BERMAN: Charlie, bring me back 18 years for a moment. You're in that cemetery, holding a baby in your arms. Would you ever imagine that 18 years later, this would be the result, the amazing result of your work?
HEFLIN: No, no because at the time I was just doing what I was trained to do. I even went home and didn't even mention it when I went home to my family at the house. They didn't find out about it until the news trucks pulled up in the driveway several hours after the incident. To me it was just I was doing what I was trained to do and what I felt was right.
BOLDUAN: Skyler, we've seen video of Charlie taking off a sweatshirt when you two were reunited. Not to confuse any viewers of what was going on at that very moment. That was the shirt he wrapped you in and he gave to you.
JAMES: That was actually different shirt. Yes, I have it at home, the shirt he wore that morning and that he wrapped me in.
PEREIRA: Now, I have to tell you, as an adopted kid, I know a lot of us feel big questions marks about our story and how we came into the world. This must give you a little more sense about your story, Skyler.
JAMES: Yes. I mean my parents never kept anything from me.

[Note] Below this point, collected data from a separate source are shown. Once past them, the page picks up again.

crystal & space group & case & method & remark & transition level above valence band (0/-1) [eV] \\
\hline
Al3Sn2F17 & No. 166 & interstitial tin & ML-r²SCAN with HSE06 band edges & further charges may be stable & 6.36 \\
ordered Mg0.2Zn0.8Te & No. 156 & magnesium vacancy defect & ML-HSE06 & further charges may be stable & 0.34 \\
Mg3O2Se & No. 139 & oxygen vacancy defect & ML-DD-RSH-CAM & further charges may be stable & 4.33 \\
Sr3PbS4 & R3m & P on S's site & ML-r²SCAN with HSE06 band edges & further charges may be stable & 0.44 \\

Predictions of a model fitted to DFT for real and hypothetical materials

According to ML-hybrid DFT (HSE06), N on O's site in AgAlO2 (P63/mmc) (remark: further charges may be stable) has a (1-/0) acceptor level below the conduction band of 1.71 eV.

post-aragonite barium carbonate, F on the O site | ML-r2SCAN with HSE06 band edges (remark: further charges may be stable) | transition level ε(0/-1) measured from the VBM 3.72 eV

According to ML-r2SCAN+rVV10, CaHI (2L) (remark: this method failed a lab check) has a work of separation of 0.23 J/m².
According to ML-r2SCAN+rVV10, Ni2Te (2L) (remark: this method failed a lab check) has a work of separation of 0.49 J/m².
At the ML-r2SCAN+rVV10 level, TaMnS3 (2L) (remark: this method failed a lab check) shows a work of separation of 0.34 J/m².
At the ML-r2SCAN+rVV10 level, LuOBr (2L) (remark: this method failed a lab check) shows a work of separation of 0.27 J/m².
According to ML-r2SCAN+rVV10, NiPS3 (2L) (remark: this method failed a lab check) has a work of separation of 0.28 J/m².
According to ML-r2SCAN+rVV10, bilayer CaPSe3 (remark: this method failed a lab check) has a work of separation of 0.21 J/m².
At the ML-r2SCAN+rVV10 level, NbFeTe3 (2L) (remark: this method failed a lab check) shows a work of separation of 0.34 J/m².
At the ML-r2SCAN+rVV10 level, VNi2Te3 (2L) (remark: this method failed a lab check) shows a work of separation of 0.36 J/m².
At the ML-r2SCAN+rVV10 level, LuInH2Se6 (2L) (remark: this method failed a lab check) shows a work of separation of 0.28 J/m².
At the ML-r2SCAN+rVV10 level, AlSe (2L) (remark: this method failed a lab check) shows a work of separation of 0.22 J/m².
According to ML-r2SCAN+rVV10, La2PI2 (2L) (remark: this method failed a lab check) has a work of separation of 0.21 J/m².
At the ML-r2SCAN+rVV10 level, bilayer CuAs (remark: this method failed a lab check) shows a work of separation of 0.44 J/m².
At the ML-r2SCAN+rVV10 level, FeOCl (2L) (remark: this method failed a lab check) shows a work of separation of 0.22 J/m².
According to ML-r2SCAN+rVV10, V2PtS6 (2L) (remark: this method failed a lab check) has a work of separation of 0.36 J/m².
According to ML-r2SCAN+rVV10, Ti2AsSe2 (2L) (remark: this method failed a lab check) has a work of separation of 0.37 J/m².
According to ML-r2SCAN+rVV10, HfZrS6 (2L) (remark: this method failed a lab check) has a work of separation of 0.32 J/m².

Estimates from a network trained on simulations for known or invented materials (not calculations):

When the Ti vacancy in Rb2TiCl6 in Fm-3m is calculated with ML-DFT-HSE06 (remark: further charges may be stable), the transition level above valence band (+1/0) is 1.2 eV. When paired Bi-on-Ga and Ga-on-Bi antisites in pyroxene-type BiGaO3 (charge: 0) is calculated with ML-DFT-r2SCAN, the energy to exchange two nearby atoms is 1.8 eV.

Estimates, from a fitted model

Each compound, then its ML-estimated energy gap [electronvolts]
BaIn2MnS5 2.0
CuMgSe2 1.2
WMo3Se7.25S0.75 1.6
KCoS2 1.1
RbAs3Te2O12 3.9
Ge2MnNiO4 [Pna21, no. 33] 2.5
C11H9O0.84S3.16 2.1
FeSb2Se 0.32
H2I3O9Tl 3.8
Y4Fe(BiS5)2 [Pbcm] 0.9
BEuO9W2 [Pnma, no. 62] 3.5
Sr5Ge2Sb1.5As4.5 0.67
AuS2Zn 1.6
CdGa4SSb4 [R3m, no. 160] 0.79
Cs2I6Zr 2.3
Cs3Ba2Na3Ta4O15 4.5
Zn0.52Cd0.48Cu2SnTe4 0.76
ordered ZnS0.25Se0.75 2.8
AlAsEu2S6 1.7
GeHI3 2.8
GaAs0.42P0.58 2.0
AlNaSe 1.4
Ba6I2O17Pb3Sc6 3.4
ClCrNaO3 2.3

Properties predicted by machine learning for real and hypothetical materials:

At the ML-HSE06 level, Al on Sn's site in Be2SnGeAs4 (space group I-4) (remark: further charges may be stable) shows a transition level above valence band (0/-1) of 0.03 eV.
At the ML-r2SCAN with HSE06 band edges level, the N_Ge defect in Ag4BeGe2S7 (space group Cc) (remark: further charges may be stable) shows a transition level above valence band (+1/0) of 0.61 eV.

Cu1 In1 Ti2 in P4/mmm was studied in ML-DFT-r2SCAN, where its ω_p equals 3.8 eV. Within ML-DFT-r2SCAN, Ca1 In3 Ir2 in Cmcm is found to have an ω_p of 3.7 eV. Within ML-r²SCAN+U, Ag3 Cl2 Fe1 Y6 in Pma2 is found to have an ω_p of 2.0 eV. Within ML-DFT-r2SCAN, Ru4 Sc1 Zr3 in Pmm2 is found to have an ω_p of 4.9 eV. Bi1 La2 Te1 in R3̄m was studied in ML-r²SCAN+rVV10, where its ω_p equals 3.8 eV. SmY3Si2W2 in Amm2 was studied in ML-DFT-r2SCAN, where its ω_p equals 2.3 eV. Within ML-r²SCAN, from the Fermi surface, Ga1 Pd1 Y4 in C2/c is found to have an average unscreened plasma frequency of 2.0 eV. Within ML-DFT-r2SCAN, In1 Sc3 Zr4 in I4/mmm is found to have an ω_p of 2.6 eV.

I've known my story my whole life, but just to have someone tell me firsthand what happened and to meet Charlie, I mean it's been an amazing experience.
BOLDUAN: I love seeing your smiles. What's your plan going forward from here right now? You guys are just beaming.
PEREIRA: They really are.
BOLDUAN: What's your plan going forward?
JAMES: We plan to keep communicating with each other and keep in touch. We don't want to lose connection again.
BERMAN: How can you ever lose that connection? You have a connection I don't think any of us will ever understand.
BOLDUAN: I know this message has become a bigger message for both of you, wanting to make sure that everyone knows about safe haven laws. That's become really kind of a cause for both of you. Right, Charlie?
HEFLIN: Yes. I think Skyler's story was the beginning of this safe haven movement. I don't know if all states have adopted a safe haven law. I know Illinois and Indiana both have safe haven laws. If you state doesn't have a safe haven law, it really needs to, because that provides an opportunity for a scared parent to deal with a situation in a much better, much more controlled environment than how Skyler was.
BOLDUAN: You're absolutely right. Well thank God for both of you. And we lose your signal at that moment. They are very selfishly a perfect example of what Indiana produce. That's coming to us from Indiana. What an amazing story to end on.
BOLDUAN: There's some more of it. Thank you -- this Memorial Day Friday, thank you guys. It's been a really great day. Thanks for staying with us.
But there is a lot of news happening right now so let's get you straight over to the "NEWSROOM" with Carol Costello.